> _WORK ORDER_: Up to and including the line that contains "monoclinic TaNb₃B₃C &", return every line from the start of the data, unchanged.

Saved entries:

-.-.-

DFT results

Crystal & Space group & Functional & Result \\
\hline
orthorhombic ordered Cs₂Cd₀.₅Hg₀.₅Br & Amm2, orthorhombic & AM05 & density of states N(E) averaged over approximately EF ± 0.4 eV 0.406 states/eV per atom \\
orthorhombic germanium monoselenide (GeSe) & Cmc2₁, orthorhombic & r2SCAN+D3(BJ) & density of states N(E) averaged over approximately EF ± 0.4 eV 0.082 states/eV per atom; maximum phonon frequency at Γ (simulation cell) 324.5 cm^-1 \\
cubic Ag₄Cu₄BiSb₃ & P-43m, cubic & r²SCAN & density of states N(E) averaged over approximately EF ± 0.4 eV 0.362 states/eV per atom; maximum phonon frequency at Γ (simulation cell) 182.0 cm^-1; energy relative to the composition-weighted average of AgCuSb and AgCuBi in their F-43m forms 0.274 meV/atom \\
monoclinic TaNb₃B₃C & Cm, monoclinic & WC & density of states N(E) averaged over approximately EF ± 0.4 eV 0.331 states/eV per atom \\
cubic Sc₄PS₃ & Pm-3m, cubic & r²SCAN & density of states N(E) averaged over approximately EF ± 0.4 eV 0.438 states/eV per atom; polycrystalline shear modulus in the Voigt-Reuss-Hill approximation 64.51 GPa; Young's modulus (Voigt–Reuss–Hill average) 160.9 GPa; maximum phonon frequency at Γ (simulation cell) 347.1 cm^-1; energy relative to the composition-weighted average of ScS and ScP in their Fm-3m forms -39.56 meV/atom; Poisson's ratio (Hill) 0.247 \\
RhSi2 & Fm-3m & r²SCAN & density of states N(E) averaged over approximately EF ± 0.4 eV 0.299 states/eV per atom; polycrystalline shear modulus in the Voigt-Reuss-Hill approximation 30.08 GPa; Young's modulus (Voigt–Reuss–Hill average) 85.29 GPa; c11 190.6 GPa; c12 164.2 GPa; c44 51.71 GPa \\
rock-salt aluminium arsenide & - & r²SCAN & density of states N(E) averaged over approximately EF ± 0.4 eV 0.353 states/eV per atom \\
monoclinic RhPtCu₂Te₈ & C2/m, monoclinic & WC & density of states N(E) averaged over approximately EF ± 0.4 eV 0.495 states/eV per atom; energy relative to the composition-weighted average of PtCuTe₄ and RhCuTe₄ in their P2/m forms 0.739 meV/atom \\
Lu3ScB8 & P6/mmm & PBEsol & density of states N(E) averaged over approximately EF ± 0.4 eV 0.288 states/eV per atom; polycrystalline shear modulus in the Voigt-Reuss-Hill approximation 188.2 GPa; Young's modulus (Voigt–Reuss–Hill average) 424.5 GPa; c11 464.4 GPa; c12 47.56 GPa; c13 81.77 GPa \\
orthorhombic ordered W₀.₇₅Mo₁.₂₅Ta & Imm2, orthorhombic & r²SCAN & density of states N(E) averaged over approximately EF ± 0.4 eV 0.489 states/eV per atom; maximum phonon frequency at Γ (simulation cell) 238.6 cm^-1; energy relative to the composition-weighted average of WMo₃ and WTa₃ in their Fm-3m forms -103.1 meV/atom \\
In2Al4N3Sb3 & P3m1 & r2SCAN-L & density of states N(E) averaged over approximately EF ± 0.4 eV 0.187 states/eV per atom \\
monoclinic Ta₅Ag & P2/m, monoclinic & BEEF-vdW & density of states N(E) averaged over approximately EF ± 0.4 eV 1.053 states/eV per atom \\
{"compound": "Ge₅C₃", "space_group": "P4̄3m", "method": "r²SCAN", "remark": "without LO-TO splitting", "highest-frequency Γ mode without LO–TO splitting [cm^-1]": 616}
{"compound": "NiAgCu", "space_group": "I4mm", "system": "at 3 GPa", "method": "vdW-DF-C09", "electronic DOS in a window of about ±0.2 eV centered on the Fermi energy [states/eV per atom]": 0.639, "average vF [10⁵ m/s]": 4.311}
{"compound": "LaGaO₃ (lanthanum gallate)", "space_group": "I4/mcm", "method": "PBEsol", "volume per atom [A^3/atom]": 11.6, "measured": "LaGaO3 (Pnma): volume 11.74 Å³/atom (diffraction)"}
{"compound": "Mo₆PbSn", "space_group": "Pm3̄", "method": "PBE", "volume per atom [A^3/atom]": 17.1}
{"compound": "MgZn3O4", "space_group": "P3m1", "system": "-2.4% biaxial strain in the (11-20) plane", "method": "PBE0@PBE", "theoretical minimum direct band gap [eV]": 3.755, "measured": "Mg0.25Zn0.75O (alloy, wurtzite, P63mc): band gap 3.8 eV (film, 300 K, optical absorption)"}
{"compound": "ScInO₃", "space_group": "R32", "method": "r²SCAN", "conduction-band effective mass [m_e]": 0.37}
{"compound": "TaVMoC₂", "space_group": "R3m", "system": "+4.5% [11̄00] uniaxial strain", "method": "PBE", "electronic DOS in a window of about ±0.2 eV centered on the Fermi energy [states/eV per atom]": 0.661, "ΔE vs. the undeformed cell [meV per atom]": 23.06, "uniaxial normal stress (compression negative) [GPa]": 14.13}
{"compound": "In₄NP₃", "space_group": "R3m", "system": "-2% [11̄00] uniaxial strain", "method": "PBE", "ΔE vs. the undeformed cell [meV per atom]": 2.220, "uniaxial normal stress (compression negative) [GPa]": -1.544}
Computed values

| compound | space group | system | method | density of states within about 0.4 eV of the Fermi level [states/eV per atom] |
|---|---|---|---|---|
| ordered Ta0.5Nb0.5N | Pmma | neutral vacant N site (next to 2 Nb and 4 Ta), 32 atoms per supercell | r2SCAN meta-GGA | 0.226 |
Simulation summary

Formula  System  Theory  Strain energy per atom [meV per atom]  Uniaxial stress (tension positive) [GPa]
L12 PtNi<sub>3</sub>  ε_[110] = +1.5%, uniaxial  PET-OMat-S (machine-learned potential)  1.933  3.300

Calculated properties

InZr2As [R3m, No. 160] by HSE06 => calculated bandgap energy 0.00 eV
RuPtNiAl3 [P4mm] by HSE06 => calculated bandgap energy 0.00 eV
Mn2C [Pnnm, No. 58] by r2SCAN => calculated bandgap energy 0.00 eV
V2BiYO8 [I-4m2, No. 119] by r2SCAN => calculated bandgap energy 3.06 eV [observed: Bi0.5Y0.5VO4 (alloy, I41/amd): band gap = 2.7 eV (diffuse reflectance onset)]
AuLi3 [Fm-3m, No. 225] by HSE06 => calculated bandgap energy 0.00 eV
NbGaO4 [C2/m, No. 12] by DD-r2SCANH+SOC => calculated bandgap energy 6.21 eV
Zn5CdS4Se2 [P3m1, No. 156] by mTASK => calculated bandgap energy 3.18 eV
Cd3ZnS3Te [P3m1], +1.5% biaxial strain in the (0001) plane by LDA => calculated bandgap energy 0.00 eV
Sc2InAuO6 [P-1] by r2SCAN => calculated bandgap energy 2.24 eV
Al2AgCuS2Se2 [P1, No. 1] by HSE06 => calculated bandgap energy 2.60 eV
Ge3PO4F3 [P1] by HSE06 => calculated bandgap energy 5.45 eV
ZrIrBi [F-43m] by HSE06 => calculated bandgap energy 0.92 eV
wurtzite BeS, P = 4.5 GPa by HSE06 => calculated bandgap energy 4.51 eV [observed: BeS (F-43m) at ambient pressure: band gap = 5.5 eV]
MgCaAsN3 [P21, No. 4] by r2SCAN+D4 => calculated bandgap energy 3.29 eV
La2Mn2O3Te2 [I4/mmm] by HSE06 => calculated bandgap energy 2.29 eV
Cs3F2I [P-3m1, No. 164] by HISS => calculated bandgap energy 4.67 eV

Simulation summary

Crystal	Space group	Case	measured	Theory	Remark	Result
SrCa₂Ga₄	Immm	+3.6% biaxial (001) strain at constant perpendicular cell length	-	r²SCAN	doubtful: two programs disagree under PBEsol	longest distance from Ga to its first shell of neighbours 2.573 Å
C40 NbSi2	P6422	-	volume = 14.60 Å³/atom (diffraction)	HISS+SOC	-	volume 14.3 Å³/atom
CdMg₂SeTe₂	I-4m2	-	-	GGA-PBEsol	-	elastic Debye temperature 185.1 K
Lu₂ZnTiO₆	R-3	-	-	r²SCAN+D3(BJ)-ATM	-	lowest optical phonon at the zone centre (negative if imaginary) 106.3 cm⁻¹; mean electronic relative permittivity 4.795; long-wavelength refractive index (mean over directions) 2.190; birefringence (extraordinary less ordinary index) 0.017
Rb₂MgCl₄	I4/mmm	-	-	r²SCAN	-	highest zone-centre vibration of the computed cell 276.9 cm⁻¹
KLiMgSe₂	I-4m2	-	-	MACE-MPA-0+D3(BJ) (machine-learned potential)	-	bulk modulus 30 GPa
GaAl2As2Bi	Cm	-	-	GW (G0W0 from HSE06)	-	calculated smallest direct gap 1.190 eV
SrCa₂Au₃	P4/mmm	-	-	r²SCAN+SOC	-	energy of formation -0.80 eV/atom
bcc elemental chromium	-	-	volume = 11.99 Å³/atom (diffraction)	GGA-PBEsol	-	volume 11.1 Å³/atom
In4GaN5	Imm2	-	-	r²SCAN	without LO-TO splitting	top optical phonon 633 cm-1
Ir7Al	Fm-3m	-	-	PET-MAD-S 1.6 (machine-learned potential)	-	shear modulus (Hill average) 161.1 GPa; Young's modulus (Hill average) 400.2 GPa; elastic constant C11 413.0 GPa; elastic constant C12 181.8 GPa; elastic constant C44 201.2 GPa; Poisson's ratio (Hill average) 0.242
Mn4Al3Si	P4/mmm	+0.75% biaxial strain in the (001) plane	-	MACE-MPA-0 (machine-learned potential)	doubtful: it relaxed to a cell whose proportions differ from the given one's by over 8%	energy relative to the unstrained cell 0.330 meV/atom; mean in-plane stress, positive in tension 0.525 GPa
MgCu2VTe4	I-42m	-	-	r²SCAN	without LO-TO splitting	top optical phonon 272 cm-1
MgRh₂In	Fm-3m	-	-	CHGNet 0.3.0 (machine-learned potential)	-	lowest optical phonon at the zone centre (negative if imaginary) 70.37 cm⁻¹
Zr₃HfCN₃	I4mm	-	-	r²SCAN+D3(BJ)	-	density of states within about 0.2 eV of the Fermi level 0.262 states/eV per atom
VW₃CN₃	Amm2	-	-	GGA-PBEsol	without LO-TO splitting	top optical phonon 695 cm-1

-.-.-

> _OUTPUT OF THE EXERCISE_:
DFT results

Crystal & Space group & Functional & Result \\
\hline
orthorhombic ordered Cs₂Cd₀.₅Hg₀.₅Br & Amm2, orthorhombic & AM05 & density of states N(E) averaged over approximately EF ± 0.4 eV 0.406 states/eV per atom \\
orthorhombic germanium monoselenide (GeSe) & Cmc2₁, orthorhombic & r2SCAN+D3(BJ) & density of states N(E) averaged over approximately EF ± 0.4 eV 0.082 states/eV per atom; maximum phonon frequency at Γ (simulation cell) 324.5 cm^-1 \\
cubic Ag₄Cu₄BiSb₃ & P-43m, cubic & r²SCAN & density of states N(E) averaged over approximately EF ± 0.4 eV 0.362 states/eV per atom; maximum phonon frequency at Γ (simulation cell) 182.0 cm^-1; energy relative to the composition-weighted average of AgCuSb and AgCuBi in their F-43m forms 0.274 meV/atom \\
monoclinic TaNb₃B₃C & Cm, monoclinic & WC & density of states N(E) averaged over approximately EF ± 0.4 eV 0.331 states/eV per atom \\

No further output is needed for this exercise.